_Problem details_
Copy out each line of the listing that has the word "symmetry" in it.
= = = =
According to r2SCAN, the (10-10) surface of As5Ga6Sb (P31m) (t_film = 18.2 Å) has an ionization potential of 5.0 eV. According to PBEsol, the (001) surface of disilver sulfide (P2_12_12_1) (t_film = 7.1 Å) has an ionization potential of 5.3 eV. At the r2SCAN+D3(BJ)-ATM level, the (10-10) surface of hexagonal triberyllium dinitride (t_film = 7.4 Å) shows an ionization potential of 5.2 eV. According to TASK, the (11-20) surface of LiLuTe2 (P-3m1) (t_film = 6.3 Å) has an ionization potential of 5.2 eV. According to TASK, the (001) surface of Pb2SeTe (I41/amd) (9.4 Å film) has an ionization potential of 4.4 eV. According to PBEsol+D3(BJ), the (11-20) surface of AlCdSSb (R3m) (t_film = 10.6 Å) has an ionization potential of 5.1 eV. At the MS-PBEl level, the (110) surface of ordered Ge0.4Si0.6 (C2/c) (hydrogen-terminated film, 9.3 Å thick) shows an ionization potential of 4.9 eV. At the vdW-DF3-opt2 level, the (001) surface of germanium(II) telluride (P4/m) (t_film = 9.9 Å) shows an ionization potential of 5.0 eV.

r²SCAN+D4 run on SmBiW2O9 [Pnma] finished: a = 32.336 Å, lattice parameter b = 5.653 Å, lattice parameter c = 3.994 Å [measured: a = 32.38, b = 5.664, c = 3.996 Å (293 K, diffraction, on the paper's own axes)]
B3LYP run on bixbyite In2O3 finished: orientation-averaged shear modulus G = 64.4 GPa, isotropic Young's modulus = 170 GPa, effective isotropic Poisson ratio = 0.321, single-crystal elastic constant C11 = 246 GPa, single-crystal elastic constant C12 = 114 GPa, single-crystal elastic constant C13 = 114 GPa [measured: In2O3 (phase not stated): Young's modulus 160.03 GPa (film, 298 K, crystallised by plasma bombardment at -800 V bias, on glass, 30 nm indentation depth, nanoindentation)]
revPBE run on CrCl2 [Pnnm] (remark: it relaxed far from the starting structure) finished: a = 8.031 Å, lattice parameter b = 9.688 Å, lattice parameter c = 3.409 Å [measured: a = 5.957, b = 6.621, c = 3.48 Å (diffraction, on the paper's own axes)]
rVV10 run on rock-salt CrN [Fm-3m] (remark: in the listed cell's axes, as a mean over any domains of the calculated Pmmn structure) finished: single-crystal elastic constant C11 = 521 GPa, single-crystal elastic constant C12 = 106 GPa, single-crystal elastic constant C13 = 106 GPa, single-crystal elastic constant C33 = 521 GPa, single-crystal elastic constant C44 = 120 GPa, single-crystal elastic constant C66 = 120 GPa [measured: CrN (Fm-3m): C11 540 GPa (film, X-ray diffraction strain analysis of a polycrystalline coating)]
= = = =
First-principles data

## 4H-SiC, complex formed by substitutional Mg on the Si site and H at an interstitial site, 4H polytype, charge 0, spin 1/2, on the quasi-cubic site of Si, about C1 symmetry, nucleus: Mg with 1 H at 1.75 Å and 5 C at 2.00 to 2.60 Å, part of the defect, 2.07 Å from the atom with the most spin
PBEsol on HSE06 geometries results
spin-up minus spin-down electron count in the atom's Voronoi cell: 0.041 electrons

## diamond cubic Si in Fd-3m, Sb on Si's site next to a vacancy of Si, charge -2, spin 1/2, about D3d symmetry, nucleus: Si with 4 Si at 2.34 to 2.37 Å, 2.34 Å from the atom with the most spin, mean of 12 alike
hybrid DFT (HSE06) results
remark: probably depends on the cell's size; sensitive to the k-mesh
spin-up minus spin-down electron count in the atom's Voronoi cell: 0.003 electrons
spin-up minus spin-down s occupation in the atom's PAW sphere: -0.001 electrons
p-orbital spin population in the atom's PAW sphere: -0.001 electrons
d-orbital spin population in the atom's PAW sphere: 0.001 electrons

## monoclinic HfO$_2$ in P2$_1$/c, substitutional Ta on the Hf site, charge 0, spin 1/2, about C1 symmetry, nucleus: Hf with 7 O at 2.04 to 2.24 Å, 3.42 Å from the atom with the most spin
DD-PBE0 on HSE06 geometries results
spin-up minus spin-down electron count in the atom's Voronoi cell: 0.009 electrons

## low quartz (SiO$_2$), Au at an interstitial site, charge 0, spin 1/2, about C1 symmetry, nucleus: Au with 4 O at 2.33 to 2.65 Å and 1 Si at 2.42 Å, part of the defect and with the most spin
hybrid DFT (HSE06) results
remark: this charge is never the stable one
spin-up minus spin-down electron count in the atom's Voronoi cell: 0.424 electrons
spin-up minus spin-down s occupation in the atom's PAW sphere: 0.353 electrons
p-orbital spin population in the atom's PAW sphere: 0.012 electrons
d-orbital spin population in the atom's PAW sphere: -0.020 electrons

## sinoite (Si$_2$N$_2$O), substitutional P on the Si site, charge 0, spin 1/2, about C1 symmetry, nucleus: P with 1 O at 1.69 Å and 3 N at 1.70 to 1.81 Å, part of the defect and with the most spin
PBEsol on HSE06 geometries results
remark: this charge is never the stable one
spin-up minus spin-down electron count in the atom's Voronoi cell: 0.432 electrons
= = = =
_Output of the exercise_
## 4H-SiC, complex formed by substitutional Mg on the Si site and H at an interstitial site, 4H polytype, charge 0, spin 1/2, on the quasi-cubic site of Si, about C1 symmetry, nucleus: Mg with 1 H at 1.75 Å and 5 C at 2.00 to 2.60 Å, part of the defect, 2.07 Å from the atom with the most spin
## diamond cubic Si in Fd-3m, Sb on Si's site next to a vacancy of Si, charge -2, spin 1/2, about D3d symmetry, nucleus: Si with 4 Si at 2.34 to 2.37 Å, 2.34 Å from the atom with the most spin, mean of 12 alike
## monoclinic HfO$_2$ in P2$_1$/c, substitutional Ta on the Hf site, charge 0, spin 1/2, about C1 symmetry, nucleus: Hf with 7 O at 2.04 to 2.24 Å, 3.42 Å from the atom with the most spin
## low quartz (SiO$_2$), Au at an interstitial site, charge 0, spin 1/2, about C1 symmetry, nucleus: Au with 4 O at 2.33 to 2.65 Å and 1 Si at 2.42 Å, part of the defect and with the most spin
## sinoite (Si$_2$N$_2$O), substitutional P on the Si site, charge 0, spin 1/2, about C1 symmetry, nucleus: P with 1 O at 1.69 Å and 3 N at 1.70 to 1.81 Å, part of the defect and with the most spin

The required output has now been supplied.